First off, Obi-Wan Kenobi would be outraged: “Only a Sith deals in absolutes,” he said.

But let’s elaborate on the fact that Sarsour is hurting the feminist movement.

She could easily be the poster child of third wave feminists’ utter failure to bring people to their cause. Feminism is a word that has come to alienate even most women. Her credibility in stating what can and cannot be included in feminism is dubious at best.

Feminism is a catch-all word for the battle for gender equality. At its core this means that there should be equality between the genders and that many differences between them are socially constructed, and can and should be changed by social action. Where the Palestinian cause fits into this I don’t know, nor have I ever heard a coherent case for it.



Arab Israelis are the women in the Arab world who enjoy the most freedom. Freedoms they enjoy thanks to liberal values and laws written by Zionists. Thus to further the Zionist cause would be to further women’s cause. Any suggestion that persecution of Palestinian women is a necessary attribute of Zionism is as insulting as it is misinformed. Feminists must be able to disagree among themselves on issues that do not concern gender equality and still remain feminists. I also find it curious that Sarsour sees no reason to mention that without Zionism, Jewish and Israeli women’s rights would not be protected. One can only speculate as to the reason for this omission.

Sarsour has such a knack for being an apologist for Islamism that she in the past found it appropriate to praise Saudi Arabia’s policies on women, she attacks true feminists and reformers of Islam, and she is so vehemently opposed to Jewish self-determination as to say there is “nothing creepier.”

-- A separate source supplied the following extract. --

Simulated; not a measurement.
{"formula": "PbO2", "space_group": "P4_2/mnm", "property": "Seebeck coefficient against doping and temperature", "of": {"carriers": "electrons"}, "method": {"name": "Boltzmann equation at a constant relaxation time, on r²SCAN's bands with spin–orbit coupling", "program": "The DFT code and BoltzTraP2 26.3.1", "known_error": "In our tests on six undoped semimetals at 300 K, it had the wrong sign in four, and missed the measured coefficients by 9 to 177 μV/K. In later tests with the DFT code on ScAs and WSi₂, whose bands overlap by over 1 eV, it had the right signs, and missed their small coefficients by up to 7 μV/K. In our tests on 18 doped crystals with gaps under 1 eV in r²SCAN, it missed 76 measured coefficients by 24 μV/K in the median, and nine in ten by under 100."}, "notes": ["BoltzTraP2 interpolated the bands from 715 k-points that symmetry leaves distinct, and misses further points near the edges by about 1 meV.", "Each mass is that of one parabolic band with as many electrons and the same conductivity or Seebeck coefficient. Those are of the electrons alone, and count the undoped crystal's own among them.", "The values without an axis are for grains of all orientations side by side.", "While one sign of carrier conducts, the coefficient depends on how the relaxation time changes with energy, and not on its length. The second set of values has scattering in proportion to the density of states, which in doped crystals missed measurements by more, nearly always falling short, and sometimes had the wrong sign. Among undoped semimetals it had the measured sign in CoSi, NbP, NbAs, TaAs and ScAs, but on r²SCAN's bands not in Fe₂VAl.", "Doping only moves the Fermi level in the static crystal's bands, which is crude at 10²¹ per cm³. Phonon drag and polarons are left out, and whether the crystal can be so doped or so heated isn't calculated."], "caution": "Some of these results are doubtful; see the notes after them.", "values": {"net_doping_per_cm3": [1e+18, 1e+19, 1e+20, 1e+21], "seebeck_coefficient_microvolt_per_K": {"300 K": [-26, -30, -48, null], "600 K": [-22, -24, -37, null], "900 K": [-20, -21, -33, null]}, "seebeck_coefficient_with_scattering_by_density_of_states_microvolt_per_K": {"300 K": [-164, -160, -90, null], "600 K": [-97, -94, -62, null], "900 K": [-66, -65, -50, null]}, "seebeck_coefficient_by_axis_microvolt_per_K": {"a": {"300 K": [-27, -31, -48, null], "600 K": [-14, -16, -34, null], "900 K": [-11, -12, -27, null]}, "c": {"300 K": [-24, -27, -49, null], "600 K": [-35, -36, -42, null], "900 K": [-36, -37, -42, null]}}, "conductivity_over_relaxation_time_1e18_per_ohm_m_s": {"300 K": [9.3, 9.5, 13, null], "600 K": [15, 16, 18, null], "900 K": [21, 21, 23, null]}, "conductivity_over_relaxation_time_by_axis_1e18_per_ohm_m_s": {"a": {"300 K": [8.5, 8.7, 12, null], "600 K": [14, 15, 16, null], "900 K": [20, 20, 21, null]}, "c": {"300 K": [11, 11, 15, null], "600 K": [17, 18, 20, null], "900 K": [24, 24, 26, null]}}, "undoped_seebeck_coefficient_microvolt_per_K": {"300 K": -25, "600 K": -22, "900 K": -20}, "undoped_seebeck_coefficient_with_scattering_by_density_of_states_microvolt_per_K": {"300 K": -165, "600 K": -98, "900 K": -66}, "undoped_seebeck_coefficient_by_axis_microvolt_per_K": {"a": {"300 K": -26, "600 K": -14, "900 K": -10}, "c": {"300 K": -23, "600 K": -35, "900 K": -36}}, "undoped_conductivity_over_relaxation_time_1e18_per_ohm_m_s": {"300 K": 9.3, "600 K": 15, "900 K": 21}, "undoped_conductivity_over_relaxation_time_by_axis_1e18_per_ohm_m_s": {"a": {"300 K": 8.5, "600 K": 14, "900 K": 20}, "c": {"300 K": 11, "600 K": 17, "900 K": 24}}, "undoped_carriers_of_each_sign_per_cm3": {"300 K": 5.8e+19, "600 K": 1.1e+20, "900 K": 1.7e+20}, "fermi_level_above_the_conduction_band_bottom_eV": {"300 K": [0.02, 0.03, 0.07, null], "600 K": [0.08, 0.08, 0.12, null], "900 K": [0.15, 0.15, 0.19, null]}, "conductivity_mass_in_electron_masses": {"300 K": [0.26, 0.26, 0.25, null], "600 K": [0.25, 0.25, 0.25, null], "900 K": [0.26, 0.26, 0.26, null]}, "seebeck_mass_in_electron_masses": {"300 K": [0.81, 0.79, 0.55, null], "600 K": [0.41, 0.4, 0.33, null], "900 K": [0.29, 0.29, 0.27, null]}, "highest_power_factor_over_relaxation_time_1e10_W_per_m_K2_s": {"300 K": 3.1, "600 K": 2.9, "900 K": 5.5}, "doping_at_that_power_factor_per_cm3": {"300 K": 9e+19, "600 K": 2e+20, "900 K": 4e+20}, "seebeck_coefficient_at_that_power_factor_microvolt_per_K": {"300 K": -50, "600 K": -37, "900 K": -39}, "overlap_of_these_bands_eV": 0.02}, "structure": {"cell": {"a": 4.987, "c": 3.403}, "sites": [["Pb", "2a", 0, 0, 0], ["O", "4f", 0.3073, 0.3073, 0]], "relaxed_in": "r²SCAN", "starting_structure": "a calculated one from the Open Quantum Materials Database"}, "ground_state": {"method": "r²SCAN", "program": "dft", "energy_above_hull_meV_per_atom": 0, "magnetic_order": "none"}, "notes_on_the_results": {"notes": ["The undoped crystal's own electrons and holes change the coefficient by 10 μV/K or more up to 10²⁰ per cm³ at 300 K, up to 10²⁰ at 600 K and up to 10²⁰ at 900 K, and the second set's often at heavier doping and lower temperature too. Those values hang on the overlap, and on giving electrons and holes the same relaxation time. r²SCAN can close a real gap. HSE06 gives these bands a gap of 0.07 eV.", "The bands have an overlap of 0.02 eV, against a gap or overlap of under 0.05 eV without spin–orbit coupling. A narrow gap or an overlap can change much with the method, and these results with it.", "Within 0.3 eV of their bottom, the conduction bands have minima at a point near k = (0.07, 0.07, 0.03) (2 valleys). Here k is in the reciprocal axes of the conventional cell. Valleys with a barrier of under 15 meV between them count as one.", "If the real crystal has a gap, even HSE06 may leave it too narrow or closed, since the structure was relaxed without one, which can move the bonds that set it.", "The undoped values hang on the overlap, and the coefficient above all on the assumption that electrons and holes have the same relaxation time.", "A null Seebeck coefficient at one doping is where the Fermi level would lie over 0.5 eV beyond the overlap, which wasn't calculated.", "The highest power factor is sought among the dopings of 10¹⁷ to 10²¹ per cm³ that give the coefficient the carriers' own sign, and leave the Fermi level within 0.5 eV of the overlap. At 300, 600 and 900 K its coefficient is under 100 μV/K in size, so the carriers' own conduction of heat would leave a poor thermoelectric.", "The remaining notes are on the crystal's structure and ground state.", "The crystal's relaxation began in space group Pnnm with 6 atoms in the primitive cell, and ended within 0.03 Å of the higher symmetry of space group P4_2/mnm.", "The ground state's bands, in r²SCAN, touch or overlap only slightly, and that functional can close a real gap."]}, "run_times": {"this_property": ["r²SCAN+SOC single point with band energies, 4 runs (6 atoms, 588 k-points): from 9 s (bands at 213 k-points) to 10 s (bands at 91 k-points) on 16 vCPUs (AMD EPYC), summing to 37 s.", "BoltzTraP2, band interpolation and Boltzmann transport (6 atoms, 7 bands, 715 irreducible k-points): 35 s on 4 vCPUs (AMD EPYC).", "BoltzTraP2, band interpolation and search for valleys (6 atoms, 7 bands, 715 irreducible k-points): 31 s on 4 vCPUs (AMD EPYC).", "Together these used 14 vCPU-minutes."]}}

All this as she claims that wearing the hijab is some kind of symbol of female liberation. This notion is as ridiculous as advocating donning a scarlet letter as a symbol of equality. I understand the motivation for wearing religious symbols, but religiously prescribed clothing that symbolizes women as property of their husbands and women’s sexual oppression is not a symbol of liberation, it is a symbol of oppression. This doesn’t mean that everyone who wears a head scarf is oppressed; the symbol’s historical connotation and religious motivation is, however, entrenched. The hijab as a symbol of liberation is as absurd as the meme “Guns don’t kill.” Sure there is poetry to it, but poetry does not make it true.

Liberals should stand up for liberal values.

Linda Sarsour should jump aboard that ship, and not be an apologist for Islamists and jihadists, or mix Israel-hatred into the battle for gender equality. Feminism needs all the support it can get, and alienating adherents of enlightenment ideals worldwide is beyond counterproductive.

Daniel Azaria is a master’s student in Political Science and Political Communications at Tel Aviv University.